§ **Aim of the task**: Set down exactly the lines below, starting at the one that contains "formula & space" and ending at the one that contains "ZnTiPt6 & P4/mmm", with both of those lines included and nothing else.

[Stored data]
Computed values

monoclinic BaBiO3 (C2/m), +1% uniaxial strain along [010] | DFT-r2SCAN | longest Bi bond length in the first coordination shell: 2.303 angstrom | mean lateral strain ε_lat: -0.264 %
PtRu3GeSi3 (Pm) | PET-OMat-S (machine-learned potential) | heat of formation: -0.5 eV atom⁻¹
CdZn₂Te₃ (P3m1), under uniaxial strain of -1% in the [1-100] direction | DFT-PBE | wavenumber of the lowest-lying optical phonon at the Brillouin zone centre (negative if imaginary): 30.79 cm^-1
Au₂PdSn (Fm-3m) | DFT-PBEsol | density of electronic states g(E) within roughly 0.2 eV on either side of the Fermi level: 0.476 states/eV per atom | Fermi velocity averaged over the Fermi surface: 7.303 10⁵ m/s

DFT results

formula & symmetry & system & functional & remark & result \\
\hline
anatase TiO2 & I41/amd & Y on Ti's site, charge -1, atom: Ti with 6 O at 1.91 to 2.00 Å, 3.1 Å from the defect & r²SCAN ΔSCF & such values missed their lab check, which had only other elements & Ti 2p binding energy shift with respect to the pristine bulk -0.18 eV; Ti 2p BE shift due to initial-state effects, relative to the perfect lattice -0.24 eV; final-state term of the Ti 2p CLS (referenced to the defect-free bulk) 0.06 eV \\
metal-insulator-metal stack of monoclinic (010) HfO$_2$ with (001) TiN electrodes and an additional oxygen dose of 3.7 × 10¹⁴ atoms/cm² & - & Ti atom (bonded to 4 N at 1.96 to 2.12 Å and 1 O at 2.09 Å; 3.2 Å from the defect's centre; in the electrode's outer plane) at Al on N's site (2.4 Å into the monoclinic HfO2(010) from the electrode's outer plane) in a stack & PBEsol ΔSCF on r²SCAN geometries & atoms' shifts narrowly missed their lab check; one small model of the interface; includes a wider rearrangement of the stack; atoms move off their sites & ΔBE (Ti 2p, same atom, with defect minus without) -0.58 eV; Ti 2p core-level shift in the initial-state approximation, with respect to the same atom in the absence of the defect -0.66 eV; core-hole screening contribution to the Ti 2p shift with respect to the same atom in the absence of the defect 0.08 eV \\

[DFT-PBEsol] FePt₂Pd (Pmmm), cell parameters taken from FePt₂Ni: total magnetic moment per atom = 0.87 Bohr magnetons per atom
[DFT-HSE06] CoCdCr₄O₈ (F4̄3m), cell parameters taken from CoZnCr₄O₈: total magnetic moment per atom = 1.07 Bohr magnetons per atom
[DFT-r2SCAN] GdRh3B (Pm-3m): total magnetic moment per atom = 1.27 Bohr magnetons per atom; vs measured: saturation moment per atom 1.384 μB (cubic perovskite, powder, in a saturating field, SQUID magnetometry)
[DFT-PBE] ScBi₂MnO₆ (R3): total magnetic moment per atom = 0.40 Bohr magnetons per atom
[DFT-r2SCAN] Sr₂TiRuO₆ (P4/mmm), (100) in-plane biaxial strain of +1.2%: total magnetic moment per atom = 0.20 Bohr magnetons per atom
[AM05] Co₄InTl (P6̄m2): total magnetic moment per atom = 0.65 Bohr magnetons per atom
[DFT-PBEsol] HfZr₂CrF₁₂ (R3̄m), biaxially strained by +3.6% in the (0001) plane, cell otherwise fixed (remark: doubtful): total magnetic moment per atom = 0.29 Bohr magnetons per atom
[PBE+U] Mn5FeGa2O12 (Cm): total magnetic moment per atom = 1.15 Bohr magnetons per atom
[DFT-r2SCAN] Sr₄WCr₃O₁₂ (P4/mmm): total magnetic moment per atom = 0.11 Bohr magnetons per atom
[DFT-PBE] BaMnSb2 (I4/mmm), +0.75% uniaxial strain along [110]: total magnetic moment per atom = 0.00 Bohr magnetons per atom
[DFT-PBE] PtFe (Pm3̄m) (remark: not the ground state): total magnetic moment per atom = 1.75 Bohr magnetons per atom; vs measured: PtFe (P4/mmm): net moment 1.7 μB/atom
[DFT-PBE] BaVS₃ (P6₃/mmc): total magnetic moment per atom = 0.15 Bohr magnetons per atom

* * *

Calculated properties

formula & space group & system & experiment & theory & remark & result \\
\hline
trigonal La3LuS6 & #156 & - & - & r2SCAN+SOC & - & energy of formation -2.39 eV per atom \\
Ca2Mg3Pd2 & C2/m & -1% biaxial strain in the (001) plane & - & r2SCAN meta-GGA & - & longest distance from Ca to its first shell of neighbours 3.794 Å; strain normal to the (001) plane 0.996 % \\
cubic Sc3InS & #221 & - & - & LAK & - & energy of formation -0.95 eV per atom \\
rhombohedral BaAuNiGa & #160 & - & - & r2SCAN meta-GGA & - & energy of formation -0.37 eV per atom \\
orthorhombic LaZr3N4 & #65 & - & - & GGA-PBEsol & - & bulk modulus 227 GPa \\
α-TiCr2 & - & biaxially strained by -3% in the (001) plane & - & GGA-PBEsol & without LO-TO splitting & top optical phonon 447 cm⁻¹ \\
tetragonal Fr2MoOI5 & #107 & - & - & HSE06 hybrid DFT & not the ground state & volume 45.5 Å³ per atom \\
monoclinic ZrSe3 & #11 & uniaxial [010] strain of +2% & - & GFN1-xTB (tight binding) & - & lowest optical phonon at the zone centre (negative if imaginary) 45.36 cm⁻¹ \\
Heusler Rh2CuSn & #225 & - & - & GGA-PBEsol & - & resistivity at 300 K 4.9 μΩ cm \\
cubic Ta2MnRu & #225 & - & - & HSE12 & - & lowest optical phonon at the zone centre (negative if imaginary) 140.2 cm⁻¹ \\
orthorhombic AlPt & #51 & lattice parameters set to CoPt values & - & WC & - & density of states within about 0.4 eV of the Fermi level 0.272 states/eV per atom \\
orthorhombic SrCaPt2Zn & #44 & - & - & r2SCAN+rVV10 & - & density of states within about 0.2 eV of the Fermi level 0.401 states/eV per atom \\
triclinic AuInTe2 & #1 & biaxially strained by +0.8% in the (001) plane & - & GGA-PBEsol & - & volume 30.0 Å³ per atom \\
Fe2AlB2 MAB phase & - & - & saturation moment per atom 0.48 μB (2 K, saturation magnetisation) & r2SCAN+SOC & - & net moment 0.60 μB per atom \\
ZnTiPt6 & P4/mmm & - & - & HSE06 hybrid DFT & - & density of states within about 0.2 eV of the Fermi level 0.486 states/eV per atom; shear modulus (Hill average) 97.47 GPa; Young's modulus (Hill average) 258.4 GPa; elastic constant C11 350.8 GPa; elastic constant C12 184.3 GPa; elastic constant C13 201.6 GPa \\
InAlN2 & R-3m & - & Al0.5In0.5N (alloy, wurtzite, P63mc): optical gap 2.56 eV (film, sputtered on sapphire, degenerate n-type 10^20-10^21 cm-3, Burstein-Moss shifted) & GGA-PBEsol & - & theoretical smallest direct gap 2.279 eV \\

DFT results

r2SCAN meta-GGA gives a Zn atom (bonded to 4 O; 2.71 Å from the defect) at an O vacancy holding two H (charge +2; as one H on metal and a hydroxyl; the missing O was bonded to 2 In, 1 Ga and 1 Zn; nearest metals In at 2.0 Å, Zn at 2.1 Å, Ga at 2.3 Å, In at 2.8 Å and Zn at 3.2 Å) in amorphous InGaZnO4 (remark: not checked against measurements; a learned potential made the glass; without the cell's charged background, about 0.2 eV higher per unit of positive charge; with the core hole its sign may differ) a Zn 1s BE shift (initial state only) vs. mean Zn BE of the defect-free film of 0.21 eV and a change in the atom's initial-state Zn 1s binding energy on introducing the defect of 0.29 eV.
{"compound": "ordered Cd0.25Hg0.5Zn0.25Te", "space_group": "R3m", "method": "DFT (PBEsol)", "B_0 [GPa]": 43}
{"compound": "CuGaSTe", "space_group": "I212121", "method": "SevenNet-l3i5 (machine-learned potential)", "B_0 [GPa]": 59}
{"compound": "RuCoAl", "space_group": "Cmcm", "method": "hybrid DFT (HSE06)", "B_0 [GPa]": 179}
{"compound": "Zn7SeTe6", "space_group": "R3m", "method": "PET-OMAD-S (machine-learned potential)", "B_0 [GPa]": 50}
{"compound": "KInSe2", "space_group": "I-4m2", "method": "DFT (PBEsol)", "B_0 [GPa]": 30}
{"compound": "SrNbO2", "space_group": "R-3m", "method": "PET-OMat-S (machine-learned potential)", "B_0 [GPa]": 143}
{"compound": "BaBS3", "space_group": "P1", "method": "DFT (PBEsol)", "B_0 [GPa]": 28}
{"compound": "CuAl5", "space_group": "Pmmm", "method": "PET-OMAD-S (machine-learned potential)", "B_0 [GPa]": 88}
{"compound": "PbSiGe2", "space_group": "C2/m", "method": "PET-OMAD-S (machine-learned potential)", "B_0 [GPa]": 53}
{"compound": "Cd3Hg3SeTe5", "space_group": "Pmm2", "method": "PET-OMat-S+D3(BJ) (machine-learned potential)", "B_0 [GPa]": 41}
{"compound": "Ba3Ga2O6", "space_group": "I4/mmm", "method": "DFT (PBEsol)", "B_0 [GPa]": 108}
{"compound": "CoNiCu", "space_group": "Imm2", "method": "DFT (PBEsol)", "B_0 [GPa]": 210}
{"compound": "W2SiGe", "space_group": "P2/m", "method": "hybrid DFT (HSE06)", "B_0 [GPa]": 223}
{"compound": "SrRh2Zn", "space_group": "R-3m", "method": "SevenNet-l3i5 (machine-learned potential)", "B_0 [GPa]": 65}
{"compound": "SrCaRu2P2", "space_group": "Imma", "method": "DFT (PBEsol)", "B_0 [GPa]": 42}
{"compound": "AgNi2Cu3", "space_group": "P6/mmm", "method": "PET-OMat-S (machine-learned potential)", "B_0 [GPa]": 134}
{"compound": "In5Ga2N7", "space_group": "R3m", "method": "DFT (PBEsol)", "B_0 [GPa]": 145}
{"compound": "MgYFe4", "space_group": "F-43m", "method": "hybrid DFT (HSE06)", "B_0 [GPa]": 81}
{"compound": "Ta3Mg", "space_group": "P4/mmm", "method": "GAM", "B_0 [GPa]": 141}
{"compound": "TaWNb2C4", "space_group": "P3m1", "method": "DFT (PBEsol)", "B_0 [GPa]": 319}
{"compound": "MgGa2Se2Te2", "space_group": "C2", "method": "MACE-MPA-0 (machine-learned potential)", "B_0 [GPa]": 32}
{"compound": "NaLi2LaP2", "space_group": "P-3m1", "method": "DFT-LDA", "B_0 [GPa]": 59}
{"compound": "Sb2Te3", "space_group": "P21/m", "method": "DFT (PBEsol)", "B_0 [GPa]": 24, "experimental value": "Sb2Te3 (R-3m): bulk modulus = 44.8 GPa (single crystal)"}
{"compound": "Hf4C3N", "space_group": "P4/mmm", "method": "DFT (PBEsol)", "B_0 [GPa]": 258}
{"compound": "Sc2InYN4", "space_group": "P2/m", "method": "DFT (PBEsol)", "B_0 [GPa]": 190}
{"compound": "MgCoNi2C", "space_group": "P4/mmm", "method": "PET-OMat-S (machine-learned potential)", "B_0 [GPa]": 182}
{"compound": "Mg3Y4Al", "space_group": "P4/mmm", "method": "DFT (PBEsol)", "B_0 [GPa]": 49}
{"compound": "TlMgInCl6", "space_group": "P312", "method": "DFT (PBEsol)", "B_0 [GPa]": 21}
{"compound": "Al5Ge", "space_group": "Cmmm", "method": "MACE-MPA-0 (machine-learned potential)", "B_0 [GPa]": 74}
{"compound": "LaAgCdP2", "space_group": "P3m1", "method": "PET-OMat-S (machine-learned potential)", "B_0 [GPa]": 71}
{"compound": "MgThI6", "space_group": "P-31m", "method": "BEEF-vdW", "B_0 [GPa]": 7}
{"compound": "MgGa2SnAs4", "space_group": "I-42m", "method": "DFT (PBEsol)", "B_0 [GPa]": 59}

§ **Answer to this task**:
formula & space group & system & experiment & theory & remark & result \\
\hline
trigonal La3LuS6 & #156 & - & - & r2SCAN+SOC & - & energy of formation -2.39 eV per atom \\
Ca2Mg3Pd2 & C2/m & -1% biaxial strain in the (001) plane & - & r2SCAN meta-GGA & - & longest distance from Ca to its first shell of neighbours 3.794 Å; strain normal to the (001) plane 0.996 % \\
cubic Sc3InS & #221 & - & - & LAK & - & energy of formation -0.95 eV per atom \\
rhombohedral BaAuNiGa & #160 & - & - & r2SCAN meta-GGA & - & energy of formation -0.37 eV per atom \\
orthorhombic LaZr3N4 & #65 & - & - & GGA-PBEsol & - & bulk modulus 227 GPa \\
α-TiCr2 & - & biaxially strained by -3% in the (001) plane & - & GGA-PBEsol & without LO-TO splitting & top optical phonon 447 cm⁻¹ \\
tetragonal Fr2MoOI5 & #107 & - & - & HSE06 hybrid DFT & not the ground state & volume 45.5 Å³ per atom \\
monoclinic ZrSe3 & #11 & uniaxial [010] strain of +2% & - & GFN1-xTB (tight binding) & - & lowest optical phonon at the zone centre (negative if imaginary) 45.36 cm⁻¹ \\
Heusler Rh2CuSn & #225 & - & - & GGA-PBEsol & - & resistivity at 300 K 4.9 μΩ cm \\
cubic Ta2MnRu & #225 & - & - & HSE12 & - & lowest optical phonon at the zone centre (negative if imaginary) 140.2 cm⁻¹ \\
orthorhombic AlPt & #51 & lattice parameters set to CoPt values & - & WC & - & density of states within about 0.4 eV of the Fermi level 0.272 states/eV per atom \\
orthorhombic SrCaPt2Zn & #44 & - & - & r2SCAN+rVV10 & - & density of states within about 0.2 eV of the Fermi level 0.401 states/eV per atom \\
triclinic AuInTe2 & #1 & biaxially strained by +0.8% in the (001) plane & - & GGA-PBEsol & - & volume 30.0 Å³ per atom \\
Fe2AlB2 MAB phase & - & - & saturation moment per atom 0.48 μB (2 K, saturation magnetisation) & r2SCAN+SOC & - & net moment 0.60 μB per atom \\
ZnTiPt6 & P4/mmm & - & - & HSE06 hybrid DFT & - & density of states within about 0.2 eV of the Fermi level 0.486 states/eV per atom; shear modulus (Hill average) 97.47 GPa; Young's modulus (Hill average) 258.4 GPa; elastic constant C11 350.8 GPa; elastic constant C12 184.3 GPa; elastic constant C13 201.6 GPa \\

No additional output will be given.